The best thing about touring with a circus was that I would come out to do some songs and I noticed people used that time to go to the bathroom. It made me try harder. I toured with this burlesque group, and I had to follow some hot girl who just took all her clothes off. It forced me to be more entertaining without looking like I was grasping for straws.

Do you have any advice for opening acts about how to disarm their audiences?

I still get nervous before every show, but I think that helps. Respecting the audience is a good idea. [They Might Be Giants’] John Flansburgh told his manager that I was the best opening act ever but I still feel like I have some work to do. Not that I listen to the hecklers, but they give a definite chiseling of where to place things and where to take out things.

What was your big idea for .357 Lover?

I started it in ’96. The songs I was doing on my accordion gave a hint that there should be more, so I decided to try it out. It’s sort of grown over the years, but still keeps that late ’70s, early ’80s rock feel.

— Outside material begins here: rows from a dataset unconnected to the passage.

## a-InGaZnO4 (low density, 5.24 g/cc), In atom (neighbours O at 2.10, 2.11, 2.12, 2.18 and 2.37 Å; nearest metal Zn at 3.05 Å; 5.3 Å from the defect) at an O vacancy (charge +1; the missing O was bonded to 3 In and 1 Zn; nearest metals In at 1.6 Å, In at 2.0 Å, In at 2.8 Å, Zn at 2.8 Å and Zn at 3.3 Å)
LAK on r2SCAN geometries results
remark: not checked against measurements; a learned potential made the glass; the isotropic part lacks core polarization; this form is never the stable one in HSE06
isotropic ¹¹⁵In HFCC: 43.6 MHz
principal ¹¹⁵In hyperfine coupling constant of least magnitude: 39.9 MHz
middle eigenvalue of the In-115 hyperfine matrix (ordered by magnitude): 40.3 MHz
principal ¹¹⁵In hyperfine coupling constant of greatest magnitude: 50.5 MHz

DFT results

Compound, Space group, observed, Theory, Formation energy per atom [eV per atom]
Nb4Ta4Mn4MgO24, P1, -, HSE06 hybrid DFT, -2.6
InGa3N4, P-43m, -, HSE06 hybrid DFT, -0.3
inverse trirutile Cr2WO6, P42/mnm, -, HSE06 hybrid DFT, -2.3
ZrGa5ZnN7, P2_1, -, r2SCAN meta-GGA, -0.7
In3LaTe6, P4/ncc, -, r2SCAN+rVV10, -0.7
Ge4Se3S, R3m, -, r2SCAN+rVV10, -0.2
ZrOs2Si2, I4/mmm, -, r2SCAN meta-GGA, -0.7
Mn3Si, I4/mmm, Mn3Si (Fm-3m): formation enthalpy = -0.268 eV/atom (298 K), r2SCANh, -0.1
Re2BaP2, I4/mmm, -, r2SCAN meta-GGA, -0.6
MnPaU3N8, I4mm, -, r2SCAN meta-GGA, -1.5
Al2Ca4Si2O11, C2, -, r2SCAN meta-GGA, -3.3
Cu2HfSi2, I4/mmm, -, MS2, -0.3
InHgPSe, R3m, -, r2SCAN+rVV10, -0.3
CO2TeF6, Cmmm, -, r2SCAN+rVV10, -2.0
cubic double perovskite BYNO, -, -, r2SCAN meta-GGA, -3.4
HfZr7Si10Se2, Amm2, -, r2SCAN meta-GGA, -0.9
MgZnAlO5B, Pmc2_1, -, r2SCAN meta-GGA, -2.7
Al2Ru2Si, I4/mmm, -, r2SCAN meta-GGA, -0.7
FeCo5Rh2, Amm2, -, r2SCAN meta-GGA, 0.0
AlSc3N4, R-3m, -, HSE06 hybrid DFT, -1.8
Mo6Ta9CsN18, P-62m, -, r2SCAN+rVV10, -1.0
Si2BC2P, Cmc2_1, -, r2SCAN+rVV10, -0.2
Pd3Rh2Fe5, C2/m, -, r2SCAN meta-GGA, -0.1
La3PbSb4Se4S8, P1, -, r2SCAN+rVV10, -1.1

glassy InGaZnO₄, O atom (bonded to 2 Ga and 1 Zn; 2.60 Å from the defect) at an O vacancy (charge +2; the missing O was bonded to 3 In and 1 Ga; nearest metals In at 2.1 Å, Ga at 2.3 Å, In at 2.5 Å, In at 3.0 Å and Ga at 3.3 Å) by DFT-r2SCAN (remark: such values missed their lab check; a learned potential made the glass; includes a lasting rearrangement of the glass; the sign means little, as η is near 1) => ¹⁷O NMR quadrupolar coupling parameter C_Q 4.36 MHz, η (EFG) 0.91
Rh on W's site in amorphous Ru46W28N26, mean over sites by PBEsol on r2SCAN geometries (remark: not checked against measurements; a learned potential made the glass; some hops differ from the host atom's; only 2 sites gave a value; sites were chosen for an easy hop of the host's atom) => binding energy with an adjacent tungsten vacancy, positive when binding is favorable 0.01 eV, ΔQ relative to W self-diffusion (ΔE_m − E_b, vacancy mechanism, E_b > 0 for attraction) -0.32 eV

How do you feel about the comparisons to Meat Loaf?

It depends on why they’re saying it, but I’m a big fan of Jim Steinman and Meat Loaf. “Bat out of Hell” is a giant, epic song.

You guys go for epic, high production values but the songs are playful and fun. How do you keep the mood light in the studio while upholding such high production standards?

The best way to record for us is with scratch piano and scratch vocals. Usually, when we record I think we all know what we’re going for and we’re just too excited for any low morale.